I want to make a quick reference or some pages, that contains short rate models . I know some models but I am not sure that ,this list is complete ...please help me to $\textbf{improve}$ this list .thanks in advanced.

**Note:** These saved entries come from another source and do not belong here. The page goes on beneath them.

N 8.668 6.021 12.492
Si 7.885 7.519 12.544
N 5.255 9.299 12.543
N 7.232 0.388 12.889
N 2.036 2.605 12.926
Si 2.125 9.286 12.855
H 3.118 4.989 13.129
Si 1.123 4.105 13.248
Si 1.139 1.197 13.343
H 8.623 5.419 13.305
N 2.925 10.733 13.327
H 5.663 9.118 13.456
O 2.279 5.235 13.552
N 6.103 2.983 13.717
H 7.641 10.644 13.684
N 0.83 8.764 13.898
N 8.86 2.756 14.02
N 6.987 7.618 14.029
H 6.911 3.419 14.146
H 8.228 1.975 14.178
H 5.317 2.881 14.344
H 6.414 6.818 14.273
H 0.947 7.983 14.533
H 9.678 2.462 14.572
N 0.369 4.31 14.764
H 7.545 7.875 14.834
N 0.456 1.22 14.934
H 10.137 4.132 14.996
H 0.042 0.311 15.134
H 0.937 4.602 15.542
H 1.133 1.42 15.661

A slab (30 H, 46 N, 1 O and 31 Si atoms), relaxed in r2SCAN+rVV10 with the first 39 atoms held:
108
Lattice="10.7284 0 0 0.5929 10.8538 0 0 0 25" pbc="T T F"
H 2.188 4.547 6
H 5.754 2.33 6.18
H 10.494 4.261 6.169
H 3.997 7.335 6.398
H 6.981 8.052 6.418
H 3.483 2.948 6.589
H 6.258 10.457 6.727
H 5.228 4.859 6.786
Si 1.007 4.577 6.898
H 1.956 8.568 7.009
H 10.335 1.802 7.179
N 3.734 6.919 7.282
Si 5.192 1.868 7.478
N 3.711 2.662 7.536
N 8.811 6.255 7.483
H 2.967 10.382 7.474
N 5.474 0.144 7.553
H 8.732 0.884 7.606
H 11.187 8.916 7.608
N 0.959 6.191 7.706
Si 7.428 7.49 7.714
N 8.138 0.096 7.828
Si 4.791 5.75 7.882
Si 2.231 7.385 7.867
N 10.335 8.554 8.019
N 1.193 3.546 8.275
Si 10.277 6.88 8.401
N 3.258 10.443 8.433
Si 10.619 2.415 8.501
N 6.178 6.616 8.522
Si 6.697 0.455 8.707
N 6.376 2.136 8.839
Si 2.889 3.427 8.774
Si 9.291 9.658 8.783
Si 8.696 4.95 8.914
N 7.897 8.588 8.904
N 9.094 3.269 8.985
N 3.942 4.813 9.137
N 2.371 7.853 9.543
Si 2.261 0.795 9.617
N 0.538 1.135 9.557
Si 3.486 9.26 9.626
Si 7.497 3.029 9.839
N 9.803 5.958 9.787
N 7.273 4.74 9.891
N 3.065 2.266 10.009
N 4.979 8.623 9.994
Si 6.637 8.917 10.037
Si 6.423 6.198 10.215
N 7.096 10.531 10.343
N 9.639 10.522 10.314
Si 3.911 5.099 10.823
N 3.429 10.557 10.805
Si 10.518 0.272 10.89
Si 1.959 7.068 11.093
N 7.034 7.59 11.097
N 5.011 6.281 11.246
N 2.283 5.347 11.254
N 7.787 2.463 11.461
Si 10.041 5.749 11.451
Si 8.418 10.346 11.51
Si 3.633 2.451 11.64
N 4.607 3.797 11.616
Si 4.699 7.941 11.609
N 0.965 9.692 11.606
N 11.104 7.071 11.741
N 10.532 4.123 11.844
N 3.032 7.989 12.138
N 4.735 1.273 12.244
N 10.469 1.36 12.259
Si 9.437 2.785 12.282
Si 4.386 10.702 12.254
Si 1.471 4.28 12.414
Si 10.633 8.585 12.414
N 8.955 8.871 12.373
Si 6.445 1.784 12.547
H 5.062 4.032 12.492
N 8.732 6.035 12.514
Si 7.917 7.515 12.54
N 2.199 2.691 12.611
N 5.265 9.273 12.581
Si 2.146 9.362 12.829
N 7.381 0.397 12.901
Si 1.257 1.369 13.215
H 8.565 5.329 13.223
N 2.953 10.823 13.308
H 5.771 9.115 13.448
H 7.831 10.668 13.715
N 6.188 2.869 13.841
N 9.014 3.213 13.908
N 1.656 5.066 13.923
H 1.531 6.07 13.911
N 0.857 8.817 13.869
N 7.027 7.638 14.03
H 6.92 3.465 14.196
H 6.354 6.902 14.216
H 5.364 2.801 14.416
H 9.736 3.69 14.436
H 8.616 2.486 14.49
H 0.949 8.144 14.617
H 1.307 4.675 14.791
H 7.622 7.733 14.845
N 0.737 1.565 14.879
H 10.558 1.124 14.999
H 1.385 1.047 15.468
H 0.47 3.014 15.869
O 0.215 3.856 16.334
H 0.545 3.769 17.231

A slab (30 H, 46 N, 1 O and 31 Si atoms), relaxed in r2SCAN+rVV10 with the first 39 atoms held:
108
Lattice="10.7284 0 0 0.5929 10.8538 0 0 0 25" pbc="T T F"
H 2.188 4.547 6
H 5.754 2.33 6.18
H 10.494 4.261 6.169
H 3.997 7.335 6.398
H 6.981 8.052 6.418
H 3.483 2.948 6.589
H 6.258 10.457 6.727
H 5.228 4.859 6.786
Si 1.007 4.577 6.898
H 1.956 8.568 7.009
H 10.335 1.802 7.179
N 3.734 6.919 7.282
Si 5.192 1.868 7.478
N 3.711 2.662 7.536
N 8.811 6.255 7.483
H 2.967 10.382 7.474
N 5.474 0.144 7.553
H 8.732 0.884 7.606
H 11.187 8.916 7.608
N 0.959 6.191 7.706
Si 7.428 7.49 7.714
N 8.138 0.096 7.828
Si 4.791 5.75 7.882
Si 2.231 7.385 7.867
N 10.335 8.554 8.019
N 1.193 3.546 8.275
Si 10.277 6.88 8.401
N 3.258 10.443 8.433
Si 10.619 2.415 8.501
N 6.178 6.616 8.522
Si 6.697 0.455 8.707
N 6.376 2.136 8.839
Si 2.889 3.427 8.774
Si 9.291 9.658 8.783
Si 8.696 4.95 8.914
N 7.897 8.588 8.904
N 9.094 3.269 8.985
N 3.942 4.813 9.137
N 2.371 7.853 9.543
Si 2.258 0.79 9.621
N 0.539 1.139 9.554
Si 3.495 9.257 9.625
Si 7.485 3.032 9.842
N 9.811 5.967 9.775
N 7.283 4.745 9.901
N 3.031 2.279 10.031
N 4.993 8.626 9.996
Si 6.65 8.922 10.045
Si 6.451 6.214 10.218
N 7.112 10.533 10.344
N 9.651 10.528 10.317
Si 3.973 5.105 10.816
N 3.431 10.552 10.801
Si 10.532 0.276 10.902
H 0.301 3.685 11.051
Si 1.996 7.081 11.135
N 7.068 7.599 11.103
N 5.05 6.296 11.253
N 2.409 5.384 11.443
Si 10.049 5.745 11.432
N 7.729 2.422 11.452
N 4.722 3.773 11.53
Si 8.434 10.33 11.515
Si 3.682 2.469 11.627
Si 4.72 7.961 11.617
N 0.968 9.696 11.615
N 10.296 4.044 11.659
N 0.397 7.058 11.72
N 4.745 1.255 12.204
N 10.527 1.401 12.246
N 3.056 8.031 12.157
Si 9.338 2.719 12.273
Si 4.373 10.712 12.259
H 5.072 4.062 12.44
Si 10.66 8.565 12.416
N 8.983 8.864 12.38
Si 6.426 1.745 12.54
N 8.785 6.042 12.547
Si 7.948 7.51 12.553
N 5.27 9.292 12.592
N 2.367 2.809 12.747
Si 2.141 9.408 12.847
N 7.378 0.372 12.899
Si 2.249 4.546 13.012
Si 1.302 1.503 13.242
H 8.59 5.305 13.22
N 2.342 0.036 13.293
H 5.819 9.151 13.435
H 10.85 4.652 13.682
H 7.931 10.696 13.758
N 6.187 2.776 13.898
N 8.995 3.199 13.898
H 3.752 6.078 13.857
N 0.885 8.785 13.873
H 6.71 3.632 14.013
O 0.99 4.954 13.97
N 3.605 5.078 13.973
N 7.03 7.626 14.025
H 5.237 2.897 14.218
H 6.367 6.877 14.198
H 8.272 2.672 14.376
H 9.845 3.064 14.457
H 1.027 8.025 14.528
N 0.729 1.859 14.83
H 7.608 7.729 14.852
H 3.457 4.911 14.963
H 0.149 1.119 15.213
H 1.459 2.07 15.5

A slab (30 H, 46 N, 1 O and 31 Si atoms), relaxed in r2SCAN+rVV10 with the first 39 atoms held:
108
Lattice="10.7284 0 0 0.5929 10.8538 0 0 0 25" pbc="T T F"
H 2.188 4.547 6
H 5.754 2.33 6.18
H 10.494 4.261 6.169
H 3.997 7.335 6.398
H 6.981 8.052 6.418
H 3.483 2.948 6.589
H 6.258 10.457 6.727
H 5.228 4.859 6.786
Si 1.007 4.577 6.898
H 1.956 8.568 7.009
H 10.335 1.802 7.179
N 3.734 6.919 7.282
Si 5.192 1.868 7.478
N 3.711 2.662 7.536
N 8.811 6.255 7.483
H 2.967 10.382 7.474
N 5.474 0.144 7.553
H 8.732 0.884 7.606
H 11.187 8.916 7.608
N 0.959 6.191 7.706
Si 7.428 7.49 7.714
N 8.138 0.096 7.828
Si 4.791 5.75 7.882
Si 2.231 7.385 7.867
N 10.335 8.554 8.019
N 1.193 3.546 8.275
Si 10.277 6.88 8.401
N 3.258 10.443 8.433
Si 10.619 2.415 8.501
N 6.178 6.616 8.522
Si 6.697 0.455 8.707
N 6.376 2.136 8.839
Si 2.889 3.427 8.774
Si 9.291 9.658 8.783
Si 8.696 4.95 8.914
N 7.897 8.588 8.904
N 9.094 3.269 8.985
N 3.942 4.813 9.137
N 2.371 7.853 9.543
Si 2.262 0.793 9.623
N 0.542 1.146 9.561
Si 3.494 9.256 9.625
Si 7.484 3.03 9.844
N 9.805 5.978 9.773
N 7.28 4.743 9.896
N 3.037 2.285 10.034
N 4.994 8.628 9.997
Si 6.652 8.92 10.046
Si 6.45 6.21 10.217
N 7.116 10.531 10.344
N 9.654 10.532 10.315
Si 3.972 5.098 10.821
N 3.429 10.551 10.8
Si 10.532 0.281 10.906
H 0.263 3.69 10.902
Si 2 7.076 11.133
N 7.066 7.595 11.102
N 5.047 6.294 11.249
N 2.402 5.375 11.439
Si 10.065 5.735 11.425
N 7.721 2.425 11.458
Si 8.438 10.331 11.512
Si 3.677 2.47 11.637
N 4.727 3.779 11.577
N 10.317 4.031 11.58
Si 4.724 7.959 11.616
N 0.97 9.699 11.615
N 0.404 7.056 11.719
N 4.749 1.253 12.173
N 3.06 8.027 12.155
N 10.516 1.399 12.259
Si 9.357 2.742 12.258
Si 4.376 10.711 12.254
Si 10.663 8.563 12.411
N 8.986 8.862 12.372
Si 6.429 1.728 12.548
H 5.011 4.129 12.49
N 8.787 6.03 12.525
Si 7.958 7.501 12.544
N 5.276 9.292 12.59
N 2.354 2.796 12.75
Si 2.145 9.403 12.844
N 7.386 0.363 12.909
Si 2.193 4.53 13.005
Si 1.296 1.491 13.247
N 2.346 0.029 13.295
H 8.679 5.345 13.266
H 5.802 9.138 13.445
H 7.909 10.646 13.739
H 10.794 4.478 13.83
H 3.735 6.061 13.823
N 9.047 3.287 13.859
N 0.887 8.781 13.872
N 6.237 2.701 13.988
O 0.928 4.905 13.963
N 3.546 5.073 13.972
N 7.049 7.613 14.023
H 8.071 3.36 14.137
H 5.303 3.055 14.167
H 6.438 6.825 14.218
H 1.03 8.015 14.518
H 9.633 2.849 14.567
N 0.71 1.813 14.842
H 6.546 2.217 14.824
H 7.634 7.76 14.838
H 3.379 4.946 14.965
H 0.236 1.004 15.234
H 1.426 2.102 15.497

A slab (30 H, 46 N, 1 O and 31 Si atoms), relaxed in r2SCAN+rVV10 with the first 39 atoms held:
108
Lattice="10.7284 0 0 0.5929 10.8538 0 0 0 25" pbc="T T F"
H 2.188 4.547 6
H 5.754 2.33 6.18
H 10.494 4.261 6.169
H 3.997 7.335 6.398
H 6.981 8.052 6.418
H 3.483 2.948 6.589
H 6.258 10.457 6.727
H 5.228 4.859 6.786
Si 1.007 4.577 6.898
H 1.956 8.568 7.009
H 10.335 1.802 7.179
N 3.734 6.919 7.282
Si 5.192 1.868 7.478
N 3.711 2.662 7.536
N 8.811 6.255 7.483
H 2.967 10.382 7.474
N 5.474 0.144 7.553
H 8.732 0.884 7.606
H 11.187 8.916 7.608
N 0.959 6.191 7.706
Si 7.428 7.49 7.714
N 8.138 0.096 7.828
Si 4.791 5.75 7.882
Si 2.231 7.385 7.867
N 10.335 8.554 8.019
N 1.193 3.546 8.275
Si 10.277 6.88 8.401
N 3.258 10.443 8.433
Si 10.619 2.415 8.501
N 6.178 6.616 8.522
Si 6.697 0.455 8.707
N 6.376 2.136 8.839
Si 2.889 3.427 8.774
Si 9.291 9.658 8.783
Si 8.696 4.95 8.914
N 7.897 8.588 8.904
N 9.094 3.269 8.985
N 3.942 4.813 9.137
N 2.371 7.853 9.543
Si 2.258 0.79 9.62
N 0.538 1.139 9.556
Si 3.497 9.257 9.627
Si 7.491 3.024 9.843
N 9.806 5.985 9.78
N 7.285 4.742 9.908
N 3.035 2.275 10.024
N 4.992 8.619 10.001
Si 6.651 8.919 10.048
Si 6.455 6.214 10.218
N 7.111 10.531 10.346
N 9.651 10.527 10.315
Si 3.974 5.114 10.813
N 3.436 10.553 10.8
Si 10.531 0.274 10.903
H 0.286 3.682 10.998
Si 2 7.077 11.14
N 7.076 7.595 11.102
N 5.061 6.293 11.269
N 7.736 2.397 11.445
N 2.41 5.381 11.429
Si 10.044 5.727 11.432
N 4.688 3.779 11.535
Si 8.436 10.336 11.513
Si 3.673 2.46 11.627
N 10.279 4.034 11.604
Si 4.714 7.961 11.626
N 0.969 9.683 11.601
N 0.408 7.028 11.781
N 4.752 1.26 12.207
N 3.052 8.037 12.154
N 10.516 1.389 12.255
Si 9.353 2.728 12.262
H 5.27 3.947 12.349
Si 4.377 10.716 12.261
Si 10.66 8.57 12.421
N 8.987 8.861 12.371
Si 6.438 1.736 12.549
N 8.799 6.045 12.567
Si 7.954 7.509 12.552
N 5.273 9.293 12.593
N 2.346 2.803 12.72
Si 2.146 9.419 12.839
N 7.39 0.366 12.913
Si 2.307 4.533 13.012
Si 1.293 1.511 13.249
H 8.552 5.282 13.195
N 2.344 0.041 13.288
H 5.824 9.157 13.436
H 4.473 5.335 13.636
H 0.612 5.799 13.613
H 7.903 10.659 13.75
N 6.192 2.837 13.829
N 8.997 3.263 13.87
O 1.026 4.985 13.934
N 0.88 8.822 13.873
N 7.047 7.655 14.03
H 6.905 3.479 14.144
N 3.629 4.972 14.056
H 6.355 6.938 14.22
H 5.297 2.948 14.283
H 9.882 3.529 14.306
H 8.59 2.55 14.466
H 1.008 8.144 14.612
N 0.755 1.883 14.835
H 3.33 5.609 14.785
H 7.637 7.738 14.85
H 0.087 1.225 15.218
H 1.498 2.024 15.508

A slab (30 H, 46 N, 1 O and 31 Si atoms), relaxed in r2SCAN+rVV10 with the first 39 atoms held:
108
Lattice="10.7284 0 0 0.5929 10.8538 0 0 0 25" pbc="T T F"
H 2.188 4.547 6
H 5.754 2.33 6.18
H 10.494 4.26 6.169
H 3.997 7.335 6.398
H 6.981 8.052 6.418
H 3.483 2.948 6.589
H 6.258 10.457 6.727
H 5.228 4.858 6.786
Si 1.007 4.578 6.898
H 1.956 8.568 7.009
H 10.335 1.802 7.178
N 3.734 6.919 7.282
Si 5.192 1.868 7.478
N 3.711 2.662 7.536
N 8.811 6.255 7.483
H 2.967 10.382 7.474
N 5.474 0.144 7.553
H 8.732 0.884 7.606
H 11.187 8.916 7.608
N 0.959 6.191 7.706
Si 7.428 7.49 7.714
N 8.138 0.096 7.828
Si 4.791 5.75 7.882
Si 2.231 7.385 7.867
N 10.335 8.554 8.019
N 1.193 3.546 8.276
Si 10.277 6.88 8.401
N 3.258 10.443 8.433
Si 10.619 2.415 8.501
N 6.178 6.616 8.522
Si 6.696 0.455 8.708
N 6.376 2.136 8.84
Si 2.89 3.427 8.774
Si 9.291 9.658 8.783
Si 8.696 4.95 8.914
N 7.897 8.588 8.904
N 9.094 3.269 8.985
N 3.942 4.813 9.137
N 2.371 7.853 9.543
Si 2.259 0.79 9.617
N 0.54 1.144 9.561
Si 3.492 9.257 9.629
Si 7.488 3.027 9.84
N 9.809 5.975 9.781
N 7.28 4.742 9.901
N 3.048 2.268 10.011
N 4.991 8.627 10.001
Si 6.65 8.923 10.045
Si 6.455 6.214 10.22
N 7.115 10.531 10.346
N 9.654 10.529 10.314
Si 3.972 5.112 10.81
N 3.428 10.555 10.804
Si 10.532 0.277 10.905
H 0.298 3.678 11.034
Si 1.997 7.079 11.142
N 7.064 7.603 11.105
N 5.054 6.295 11.267
N 7.733 2.399 11.441
N 2.406 5.378 11.44
Si 10.056 5.733 11.445
N 4.717 3.777 11.513
Si 8.44 10.333 11.513
Si 3.705 2.453 11.598
N 10.285 4.036 11.629
Si 4.719 7.966 11.623
N 0.966 9.698 11.62
N 0.405 7.046 11.746
N 4.763 1.247 12.186
N 3.055 8.042 12.15
N 10.519 1.403 12.256
Si 9.341 2.733 12.254
Si 4.374 10.715 12.262
H 5.23 3.981 12.363
Si 10.663 8.562 12.422
N 8.988 8.863 12.373
Si 6.436 1.732 12.546
N 8.772 6.037 12.536
Si 7.954 7.511 12.549
N 5.268 9.295 12.601
N 2.388 2.789 12.69
Si 2.141 9.411 12.85
N 7.403 0.372 12.911
Si 2.322 4.52 13.009
Si 1.313 1.518 13.209
H 8.578 5.31 13.218
N 2.337 0.045 13.3
H 5.814 9.151 13.445
H 4.369 5.615 13.538
H 7.912 10.664 13.747
N 6.164 2.783 13.868
N 8.923 3.237 13.859
N 0.886 8.789 13.879
O 1.062 4.803 14.02
N 3.673 5.031 13.985
N 7.061 7.654 14.037
H 6.816 3.513 14.114
H 5.226 2.967 14.197
H 6.441 6.887 14.275
H 8.464 2.543 14.438
H 9.73 3.582 14.362
H 0.843 3.951 14.458
H 1.031 8.031 14.535
N 0.811 2.008 14.805
H 3.36 5.493 14.83
H 7.658 7.827 14.837
H 10.723 1.513 15.147
H 1.555 1.883 15.485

$$\textbf{One-factor short-rate models}$$
Merton's model (1973) $${{r}_{t}}={{r}_{0}}+at+\sigma W_{t}^{*} $$ Vasicek model (1977) $$d{{r}_{t}}=(\theta -\alpha {{r}_{t}})dt+\sigma d{{W}_{t}}$$ Rendleman–Bartter model (1980)$$d{{r}_{t}}=\theta {{r}_{t}}dt+\sigma {{r}_{t}}d{{W}_{t}}$$ Cox–Ingersoll–Ross model (1985) $$d{{r}_{t}}=(\theta -\alpha {{r}_{t}})dt+\sqrt{{{r}_{t}}}\sigma d{{W}_{t}}$$ Ho–Lee model (1986)$$d{{r}_{t}}={{\theta }_{t}}dt+\sigma d{{W}_{t}}$$ Hull–White model (1990)—also called the extended Vasicek model $$d{{r}_{t}}=({{\theta }_{t}}-\alpha {{r}_{t}})dt+{{\sigma }_{t}}d{{W}_{t}}$$ Black–Derman–Toy model (1990) $$d\ln (r)=[{{\theta }_{t}}+\frac{{{{{\sigma }'}}_{t}}}{{{\sigma }_{t}}}\ln (r)]dt+{{\sigma }_{t}}d{{W}_{t}}$$ Black–Karasinski model (1991) $$ d\ln (r)=[{{\theta }_{t}}-{{\phi }_{t}}\ln (r)]dt+{{\sigma }_{t}}d{{W}_{t}}$$ Kalotay–Williams–Fabozzi model (1993) $$d\ln ({{r}_{t}})={{\theta }_{t}}dt+\sigma d{{W}_{t}}$$
$$\textbf{Multi-factor short-rate models}$$
Longstaff–Schwartz model (1992)$$\begin{align} & d{{X}_{t}}=({{a}_{t}}-b{{X}_{t}})dt+\sqrt{{{X}_{t}}}{{c}_{t}}d{{W}_{1t}} \\ & d{{Y}_{t}}=({{d}_{t}}-e{{Y}_{t}})dt+\sqrt{{{Y}_{t}}}{{f}_{t}}d{{W}_{2t}} \\ & d{{r}_{t}}=(\mu X+\theta Y)dt+{{\sigma }_{t}}\sqrt{Y}d{{W}_{3t}} \\ \end{align} $$ Chen model (1996)$$\begin{align} & d{{r}_{t}}=({{\theta }_{t}}-{{\alpha }_{t}})dt+\sqrt{{{r}_{t}}}{{\sigma }_{t}}d{{W}_{t}} \\ & d{{\alpha }_{t}}=({{\zeta }_{t}}-{{\alpha }_{t}})dt+\sqrt{{{\alpha }_{t}}}{{\sigma }_{t}}d{{W}_{t}} \\ & d{{\sigma }_{t}}=({{\beta }_{t}}-{{\sigma }_{t}})dt+\sqrt{{{\sigma }_{t}}}{{\eta }_{t}}d{{W}_{t}} \\ \end{align} $$